I second the parent. I did go to community college at 15 when high school didn't offer the opportunities I wanted, and there were basically 3 groups of people there:
-Underachievers, who couldn't get into a 4 year school, and their parents didn't know what to do with them.
-Underprivileged, who are working hard to be there and take it seriously, and might be anywhere from 18-50 years old.
-Underaged, who are bright but not ready to move away.
Honestly, I preferred my CC days to my undergrad days. At undergrad, the underprivileged aren't there (by definition), but the underachievers still are; they just have more resources to waste from the same parents that put them in SAT prep classes. This results in a much lower signal-to-noise ratio, and a much worse environment (at least for the first year or two of undergrad).
And on that note, I think that the overachievers at 15-17 should be sent to CC, where they will move faster (and more flexibly) than in high school, without the responsibility and risks of undergrad.

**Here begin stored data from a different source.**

First-principles data

crystal & space group & system & method & remark & result \\
\hline
a-InGaZnO$_4$ obtained at a quenching rate of 270 K ps⁻¹ & - & Ga atom (neighbours O at 1.83, 1.83 and 1.84 Å; H at 1.64 Å; nearest metal Zn at 2.93 Å; 1.64 Å from the defect) at an O vacancy holding one H (charge +1; as H on metal; the missing O was bonded to 1 Ga and 3 Zn; nearest metals Ga at 1.8 Å, Zn at 2.1 Å, Zn at 2.3 Å, Zn at 2.8 Å and Zn at 2.9 Å) & LAK on r2SCAN geometries & such values missed their lab check; a learned potential made the glass; the sign means little, as η is near 1 & ⁷¹Ga NMR quadrupolar coupling parameter C_Q 10.2 MHz; η (EFG) 0.90 \\
amorphous ZrO2 on amorphous Al2O3 & - & Zr atom (bonded to 6 O at 1.97 to 2.14 Å; 1.1 Å into the amorphous ZrO2 from the interface) in a stack & PBEsol ΔSCF on HSE06 geometries & atoms' shifts narrowly missed their lab check; one small model of the interface & Zr 3d BE shift (reference: mean peak position inside the amorphous ZrO$_2$ film) -0.11 eV; Zr 3d XPS shift (initial-state part, referenced to the average peak position inside the amorphous ZrO$_2$ film) -0.32 eV; final-state screening component of the Zr 3d XPS shift from the mean line in the bulk-like region of the amorphous ZrO$_2$ 0.21 eV \\
(111) surface of iridium with 25% of its fcc hollows occupied by oxygen in a 2×2 superstructure & - & O atom (bonded to C and Si, and to Ir of the surface) of intact adsorbed SiMe3(OMe), θ = 0.98 nm⁻² & RPBE ΔSCF on r2SCAN+rVV10 geometries & not checked against measurements; a bond of the surface opens & core-level O 1s binding-energy shift (relative to O bonded to C and Si in gaseous SiMe3(OMe), after adding the adsorbate-free surface's work function) -0.30 eV \\
anatase TiO2 with 1 Si for Ti in 8 formula units & - & (001) film at +2% biaxial strain, space group P-42m, the ideal anatase cell's axes a ≤ b & PBEsol on r2SCAN+rVV10 geometries & this method missed its lab check & optical relative permittivity parallel to a 6.45; high-frequency relative permittivity ε$_∞$ in the b direction 6.45; ε$_∞$ along c 6.15 \\
gas-phase dissociative electron attachment e⁻ + NbO(OMe)2 → NbO(OMe) + OCH3⁻ & - & - & B2GP-PLYP-D3(BJ)//ωB97X-D3(BJ) & not checked against measurements & thermochemical threshold at 0 K 3.49 eV \\
gaseous AlCl2(Me-amd) & - & name: dichloro(N,N'-dimethylacetamidinato)aluminium & r2SCAN-D4//ωB97X-D3(BJ) & not checked against measurements; the ion is at best metastable; a dipole-bound anion wouldn't show in this basis & adiabatic electron affinity (AEA) 0.03 eV \\
Mg/Ta co-substituted wurtzite AlN with cation-site fractions of 16.7% Mg and 8.33% Ta & - & (0001) film, +1% epitaxial strain, one Al$_{36}$Mg$_8$Ta$_4$N$_{48}$ SQS supercell, single-domain state & r2SCAN+rVV10 & - & clamped-ion piezoelectric coefficient e33 -0.40 C/m2; internal-strain contribution to the piezoelectric constant e33 2.48 C/m2; C33 (clamped-ion) 409 GPa \\
Al(CH₃CH(CH₂)CH₃)2(ad) + RhCl(PF₃)₂(ad) → Al(CH₃CH(CH₂)CH₃)2Cl(ad) + Rh(PF₃)₂(ad) on RhAl(110) (Al/Rh-terminated) & - & - & r2SCAN+rVV10//rev-vdW-DF2 & the same calculation in rev-vdW-DF2 missed its lab check; no saddle, as the path falls straight to the products & energy barrier of the proposed pathway from the isolated adsorbed reactants 0.19 eV \\
polar orthorhombic (Pca21) HfO2 with La on 12.5% of the cation sites, Ti on 6.25% of the cation sites and compensating vacancies on 3.12% of the O sites & - & stress-free, one quasi-random Hf26La4Ti2O62 cell, single domain, axis 1 the long one and 3 along the polarization as counted from fluorite & DFT (LDA) & not checked against measurements; the polar phase is strongly distorted & elastic stiffness C$_{11}$ 283 GPa; elastic stiffness C$_{22}$ 355 GPa; elastic stiffness C$_{33}$ 361 GPa; elastic stiffness C$_{23}$ 147 GPa; elastic stiffness C$_{13}$ 101 GPa; elastic stiffness C$_{12}$ 148 GPa \\
amorphous HfO2 with 6.7 OH per nm² & - & bis(cyclopentadienyl)dimethylhafnium adsorbed on a full inhibitor layer of bis(dimethylamino)dimethylsilane (bound by SiMe2(NMe2)2 + H* → SiC4H12N* + C2H7N; 1.7 per nm²), 1.19 nm² cell & transition-state theory on r2SCAN+rVV10 & not checked against measurements; one patch of a glass that a learned potential made; with estimated vibrations & Arrhenius desorption activation energy of the intact molecule at 250 °C 0.50 eV; log10 of the pre-exponential factor for molecular desorption in s⁻¹ at 250 °C 17.8; lg(k$_{des}$/s⁻¹), molecular desorption, T = 150 °C 11.8; lg(k$_{des}$/s⁻¹), molecular desorption, T = 250 °C 12.9 \\
diamond cubic Si & Fd-3m & Se on Si's site next to interstitial H, charge 0, C3v symmetry, atom: the defect's H, with 1 Si as neighbours & DFT-r2SCAN & a nearby empty level may soften the modes too much & ω$_E$ (stiffest axis, all other atoms clamped) 1918 1/cm; second-highest vibrational wavenumber from the single-atom partial Hessian (all other atoms frozen) 796 1/cm; single-atom vibrational frequency in the softest direction with all other atoms frozen 796 1/cm \\
H$_2$PO$_4$⁻-assisted hydrolysis of the Si–N bond in Si(NHSiH$_3$)$_2$F-NHSiH$_3$ (a silicon nitride cluster model) in aqueous solution & - & 3 additional explicit water molecules, 1 M etchant, associative mechanism & r2SCAN-D4/SMD//B3LYP-D4 & this method missed its lab check & G$_{rel}$ of the 3rd intermediate (adduct, T = 25 °C, zero at isolated reactants) 1.5 kJ/mol; relative Gibbs energy of intermediate 4 (adduct, 25 °C, separated reactants taken as zero) 6.6 kJ/mol; TS4 Gibbs energy ΔG referenced to the separate reactants at 25 °C (Si–N bond rupture) 11.8 kJ/mol; ΔG$_{PC}$ relative to isolated reactants (T = 25 °C) -8.3 kJ/mol \\
α-AlF3 & R-3c & N on F's site & DFT-HSE06 & - & no-phonon line energy for hole trapping by the defect in charge state -1 7.04 eV; d$_{FC}$ (hole capture, initial charge state -1) 1.78 eV; mean energy of the phonons coupled to hole capture by a centre of charge -1 72 meV; lower limit on the Huang–Rhys factor for hole capture by a center of charge -1 24.8; classical activation energy for non-radiative capture of a hole by the defect with charge -1 3.88 eV; peak emission energy E$_{em}$ for hole capture at charge -1 (if radiative) 5.26 eV \\
SiH$_3$OC(CH$_3$)(CHC(CH$_3$)(O))* → SiH$_3$* + acac* on Ni(111) & - & acac: acetylacetonate & r2SCAN+rVV10//rev-vdW-DF2 & the same calculation in rev-vdW-DF2 missed its lab check; the path may rise further; it probably has a faster way to split; only an estimate, as no saddle converged & transition-state energy referenced to the vapor-phase reactant -0.87 eV \\
first intermediate in the aqueous cleavage of the Al-O bond of Al(OH)2(H2O)-OSi(OH)3 (a cluster model of a silicate of Al) by HO2⁻ (keeping its O-O bond) & - & 3 further explicit waters, etchant at 1 mol/L, a path on which the metal first binds the new group; at this point: with the bond whole and a new group other than water on the metal & ωB97M-V/SMD//B3LYP-D4 & - & Wiberg bond order between the central Al and the leaving O 0.57; IAO charge on the central Al atom 1.51 e; q$_{IAO}$(leaving O) -1.07 e \\
cuprite Cu$_2$O & - & magnesium-for-copper substitution, global-minimum configuration found for each charge state & DFT-HSE06 & the supercell may bias an open shell's anisotropy; not checked against measurements & lowest principal elastic dipole moment at charge 0 (positive sign: defect expands the lattice) -6.8 eV; median of the three elastic dipole tensor eigenvalues for the defect with charge 0 (positive when the crystal tends to expand) -6.1 eV; P$_1$ in the 0 charge state (elastic dipole principal values ordered P$_1$ ≥ P$_2$ ≥ P$_3$, positive for dilatation of the crystal) -3.8 eV \\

Other commenters below are saying that these students should be sent immediately to a "real" school for the proper "environment". Let me ask you: unless you went to a place with a culture like MIT (not my alum), were your first 2 years of undergrad really a good academic environment? I had many more negative environmental influences on my studies at my undergrad institution than my CC, and I've yet to have a friend report differently (including at Ivy League and tech schools).